◆ Goal of the exercise ◆
Answer these questions from the review of Eucalyptus The Opera, marking your answers (a), (b) and (c).
(a) How long does the production run?
(b) What is the occupation of Mr Cave, the front runner in the competition?
(c) Which soprano sings the lead?

◆ Supplied passage ◆
----

Eucalyptus The Opera (Victorian Opera and Opera Australia), at Palais Theatre - 2 hours 20 minutes

A series of discordant notes marks the opening of a new and enticing Australian operatic production based on Murray Ball’s 1998 novel Eucalyptus.

 

It won the Miles Franklin Award and the Commonwealth Writers’ Prize.

 

Eucalyptus The Opera is set in the country in the early 1960s.

 

Ellen, a beautiful young woman, has led a sheltered life.

 

She has been carefully watched over by her obsessive father Holland, a widower who lost his wife in childbirth in Sydney.

Photos by Charlie Kinross


Holland won a small fortune predicting that the couple would have twins.

 

After that tragedy, which also claimed the life of Ellen’s stillborn male sibling, he bought a sprawling rural property, where he felt they would be safe.

 

Then he set about planting every species of eucalypt he could lay his hands on, while Ellen grew up without a mother or brother.

 

Now, everyone who sets eyes upon Ellen is besotted by her.

 

Her father makes it clear that none is good enough for his daughter, whom he doesn’t want to lose.

He devises a bizarre competition – which draws global attention – to find her match.

 

He determines that the man who can correctly name, on the spot, the hundreds of types of eucalypts on his property will be gifted her hand in marriage.

 

Ellen is naturally horrified, but he presses on.

 

From Holland’s almost impossible requirement emerges a front runner, a middle-aged tree inspector named Mr Cave.

 

He is relentless and accurate in pursuing the task at hand, but Ellen wants nothing to do with him.

She retreats into the forest, where she chances upon a stranger who has been sleeping under a tree.

 

An ardent storyteller, he begins to weave a series of mysterious and, at times, disturbing tales inspired by trees.

 

Ellen is intrigued.

 

Eucalyptus is an exciting and highly creative new work, in which the mood shifts as Ellen finds her voice.

 

In short, Holland is emasculating her and she comes to recognise that she has to forge her own path, but not before a descent into madness.

Soprano Desiree Frahn impresses, not only vocally, but with her transition of the lead from compliant to frustrated, dejected to joyous.

----

◆ Data extract ◆
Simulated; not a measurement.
{"formula": "CaMn2Ge2", "space_group": "I4/mmm", "property": "optical response and colour of a metal", "method": {"name": "r²SCAN", "program": "dft", "known_error": "In our tests on 21 metals, its reflectance near 633 nm missed the measured one by 4 percentage points in the median, but by 19 to 28 in copper, TiN and AuAl₂, and in an earlier test by 38 in VN."}, "notes": ["The spectrum is that of independent particles, without local fields or spin–orbit coupling. The free electrons' damping isn't calculated, but taken as 0.1 eV. The transitions between bands are smeared by 0.1 eV, and their lifetimes, which would smooth peaks and dips, are left out.", "A reflectance is a flat surface's at normal incidence, and the colour is that of its mirror reflection in daylight. They and ε are means over polarisations. The film is free-standing and has that mean ε, and the sunlight is AM1.5G. The sphere is far smaller than the wavelength, and a value for a range is a mean over photon energy. The dip is the lowest clear local minimum from 390 to 750 nm, and its place is only rough.", "These are the figures of the magnetic order that is given, and can change much with that order. The plasma energy and colour can be far off if the moments are false.", "The remaining notes are on the crystal's structure and ground state.", "r²SCAN can give a metal moments that are too large, or that the real one lacks, and can choose the wrong order.", "r²SCAN's large moments on Mn made several metals' volumes over 5% too large in our tests."], "caution": "Some of these results are doubtful; see the notes after them.", "structure": {"cell": {"a": 4.189, "c": 10.768}, "sites": [["Ca", "2a", 0, 0, 0], ["Mn", "4d", 0, 0.5, 0.25], ["Ge", "4e", 0, 0, 0.3826]], "relaxed_in": "r²SCAN", "starting_structure": "a measured one from the Crystallography Open Database"}, "values": {"unscreened_plasma_energy_of_free_electrons_eV": null, "polarisation_of_plasmon_and_onset": "none, as they are those of the mean ε", "lowest_plasmon_eV": null, "interband_onset_eV": null, "reflectance_percent": {"450 nm": 43, "550 nm": 55, "633 nm": 47, "650 nm": 46}, "permittivity_at_633_nm": {"ε1": 17, "ε2": 18}, "dip_in_reflectance": {"wavelength_nm": 400, "reflectance_percent": 42}, "interband_ε2": {"0.5 eV": 22, "0.75 eV": 13, "1 eV": 8.3, "1.25 eV": 9.5, "1.5 eV": 13, "2 eV": 19, "3 eV": 14, "5 eV": 7.4}, "colour_CIELAB": {"L*": 77, "a*": -7, "b*": 9, "C*": 11}, "sunlight_absorbed_by_an_opaque_piece_percent": 55, "daylight_through_a_10_nm_film_percent": 20, "width_of_hyperbolic_range_eV": 0.0, "absorption_of_a_small_sphere_in_water_um2_per_um3": {"400 to 700 nm": 12, "700 to 1350 nm": 3.2}, "mean_interband_ε2_from_800_to_2500_nm": 12}, "ground_state": {"method": "r²SCAN", "program": "dft", "energy_above_hull_meV_per_atom": 0, "magnetic_order": "antiferromagnetic"}, "notes_on_the_results": {"notes": ["In this method it is a semimetal, whose few free carriers depend on how the Fermi level is smeared. Their plasma energy comes out about 1.4 eV (1.5 across c and 1.4 along c), which is too rough to count as a value, and the plasmon gets none either.", "Up to 8 eV, the mean ε₂ of the transitions between bands has a local peak of 26 at 2.2 eV. It is already over 1 at 0.3 eV, the lowest energy that is looked at, so no onset is given.", "At 633 nm, depending on the polarisation, it reflects 45% across c and 52% along c, a contrast of 7 points.", "The absorption of a small sphere of it in water has no strong, clear peak between 0.5 and 5 eV, but rises to 61 μm² per μm³ by 5 eV. The sphere's plasmon needs ε₁ near −3.5 and a small ε₂.", "From 3.60 eV to 4.39 eV, ε₁ is negative for one polarisation and positive for another, and that is the widest of several such stretches. But to count as hyperbolic it has to be larger in size than ε₂ in both, and no such range is 0.05 eV wide. Within that stretch it comes nearest at 4.01 eV, where ε is 2.7 + 8.9i across c and −2.9 + 9.5i along c."]}, "run_times": {"this_property": ["r²SCAN single point with independent-particle optics (5 atoms, 864 k-points, 44 empty bands, spin-polarised): 18 min on 4 vCPUs (Intel Xeon)."]}}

----

◆ Output of the exercise ◆
(a) 2 hours 20 minutes
(b) Tree inspector
(c) Desiree Frahn